An Essay on Typography by Eric Gill takes the reader back to the year 1930. The year when a conflict between two worlds came to its term. The machines of the industrial world finally took over the handicrafts.
The typography of this industrial age was no longer handcrafted. Mass production and profit became more important. Quantity mattered more than the quality. The books and printed works in general lost a part of its humanity. The typefaces were not produced by craftsmen anymore. It was the machines printing and tying the books together now. The craftsmen had to let go of their craft and became a cog in the process. An extension of the industrial machine.
But the victory of the industrialism didn’t mean that the craftsmen were completely extinct. The two worlds continued to coexist independently. Each recognising the good in the other — the power of industrialism and the humanity of craftsmanship. This was the second transition that would strip typography of a part of its humanity. We have to go 500 years back in time to meet the first one.
A similar conflict emerged after the invention of the first printing press in Europe. Johannes Gutenberg invented movable type and used it to produce different compositions. His workshop could print up to 240 impressions per hour. Until then, the books were being copied by hand. All the books were handwritten and decorated with hand drawn ornaments and figures. A process of copying a book was long but each book, even a copy, was a work of art.
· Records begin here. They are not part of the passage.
Simulation summary

monoclinic Sr6AsN2I3 (C2/m) / r2SCAN+rVV10 / electron effective mass 0.56 m₀
tetragonal LiAg2VS4 (I-42m) / DFT-r2SCAN / electron effective mass 0.68 m₀
orthorhombic Cs2Ag2ZrS4 (C222) / r2SCAN+rVV10 / electron effective mass 0.61 m₀
orthorhombic K5MnH8 (Cmmm) / DFT-r2SCAN / electron effective mass 2.80 m₀
monoclinic Ba2AcMoO6 (P21/c) / r2SCAN+U / electron effective mass 1.00 m₀
trigonal CsKTeF6 (P3) / DFT-r2SCAN / electron effective mass 1.50 m₀
monoclinic ammonium carbamodithioate (Cc) / r2SCAN+rVV10 / electron effective mass 2.00 m₀
tetragonal AgCuF4 (I4/mcm) / DFT-r2SCAN / electron effective mass 1.90 m₀
orthorhombic LiYHfS4 (Imma) / DFT-r2SCAN / electron effective mass 0.53 m₀
tetragonal K4TlCl5 (I4/m) / r2SCAN+rVV10 / electron effective mass 0.69 m₀
trigonal PbVSbO6 (P312) / DFT-r2SCAN / electron effective mass 1.40 m₀
Mn2PdCl8 (C2/m) / r2SCAN+U+rVV10 / electron effective mass 16.00 m₀
Rb3KS2 (P-4m2) / r2SCAN+rVV10 / electron effective mass 0.37 m₀
orthorhombic K2Nd(NO3)5·2H2O (Fdd2) / DFT-r2SCAN / electron effective mass 20.00 m₀
orthorhombic SrFe3(PO4)3 (Imma) / r2SCAN+U / electron effective mass 32.00 m₀
Rb3CaV2F9 (P-3m1) / r2SCAN+U / electron effective mass 0.50 m₀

DFT results

1. trigonal HfZr$_2$N$_3$ in P$\bar{3}$m1, no. 164: LDA (VWN) calculated bandgap 0.00 eV
2. tetragonal NaCrN$_2$ in I$\bar{4}$2d, no. 122, +1.6% biaxial strain in the (001) plane, other dimensions held: PBE calculated bandgap 0.00 eV
3. rock salt lithium chloride in Fm$\bar{3}$m, no. 225: HSE06 calculated bandgap 7.64 eV [observed: optical gap = 8.6 eV (lowest absorption peak)]
4. trigonal K$_2$BiAsSnS$_6$ in P3, no. 143: AM05 calculated bandgap 1.12 eV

The first printed books were, at first, perceived as inferior to the handwritten ones. They were smaller and cheaper to produce. Movable type provided the printers with flexibility that allowed them to print books in languages other than Latin. Gill describes the transition to industrialism as something that people needed and wanted. Something similar happened after the first printed books emerged. People wanted books in a language they understood and they wanted books they could take with them. They were hungry for knowledge and printed books satisfied this hunger.
The 42–Line Bible, printed by Gutenberg.
But, through this transition, the book lost a large part of its humanity. The machine took over most of the process but craftsmanship was still a part of it. The typefaces were cut manually by the first punch cutters. The paper was made by hand. The illustrations and ornaments were still being hand drawn. These were the remains of the craftsmanship that went almost extinct in the times of Eric Gill.
The first transition took away a large part of humanity from written communication. Industrialisation, the second transition described by Eric Gill, took away most of what was left. But it’s the third transition that stripped it naked. Typefaces are faceless these days. They’re just fonts on our computers. Hardly anyone knows their stories. Hardly anyone cares. Flicking through thousands of typefaces and finding the “right one” is a matter of minutes.
In the new computer age the proliferation of typefaces and type manipulations represents a new level of visual pollution threatening our culture. Out of thousands of typefaces, all we need are a few basic ones, and trash the rest.
— Massimo Vignelli
Typography is not about typefaces. It’s not about what looks best, it’s about what feels right. What communicates the message best. Typography, in its essence, is about the message. “Typographical design should perform optically what the speaker creates through voice and gesture of his thoughts.”, as El Lissitzky, a famous Russian typographer, put it.
Each transition took away a part of humanity from written language. Handwritten books being the most humane form and the digital typefaces being the least. Overuse of Helvetica is a good example. Messages are being told in a typeface just because it’s a safe option. It’s always there. Everyone knows it but yet, nobody knows it. Stop someone on the street and ask him what Helvetica is? Ask a designer the same question. Ask him where it came from, when, why and who designed it. Most of them will fail to answer these questions. Most of them used it in their precious projects but they still don’t spot it in the street.
Typefaces don’t look handmade these days. And that’s all right. They don’t have to. Industrialism took that away from them and we’re fine with it. We’ve traded that part of humanity for a process that produces more books that are easier to read. That can’t be bad. And it isn’t.
Humane typography will often be comparatively rough and even uncouth; but while a certain uncouthness does not seriously matter in humane works, uncouthness has no excuse whatever in the productions of the machine.
— Eric Gill
We’ve come close to “perfection” in the last five centuries. The letters are crisp and without rough edges. We print our compositions with high–precision printers on a high quality, machine made paper.
Type through 5 centuries.
We lost a part of ourselves because of this chase after perfection. We forgot about the craftsmanship along the way. And the worst part is that we don’t care. The transition to the digital age made that clear. We choose typefaces like clueless zombies. There’s no meaning in our work. Type sizes, leading, margins… It’s all just a few clicks or lines of code. The message isn’t important anymore. There’s no more “why” behind the “what”.
Human beings aren’t perfect. Perfection is something that will always elude us. There will always be a small part of humanity in everything we do. No matter how small that part, we should make sure that it transcends the limits of the medium. We have to think about the message first. What typeface should we use and why? Does the typeface match the message and what we want to communicate with it? What will be the leading and why? Will there be more typefaces in our design? On what ground will they be combined? What makes our design unique and why? This is the part of humanity that is left in typography. It might be the last part. Are we really going to give it up?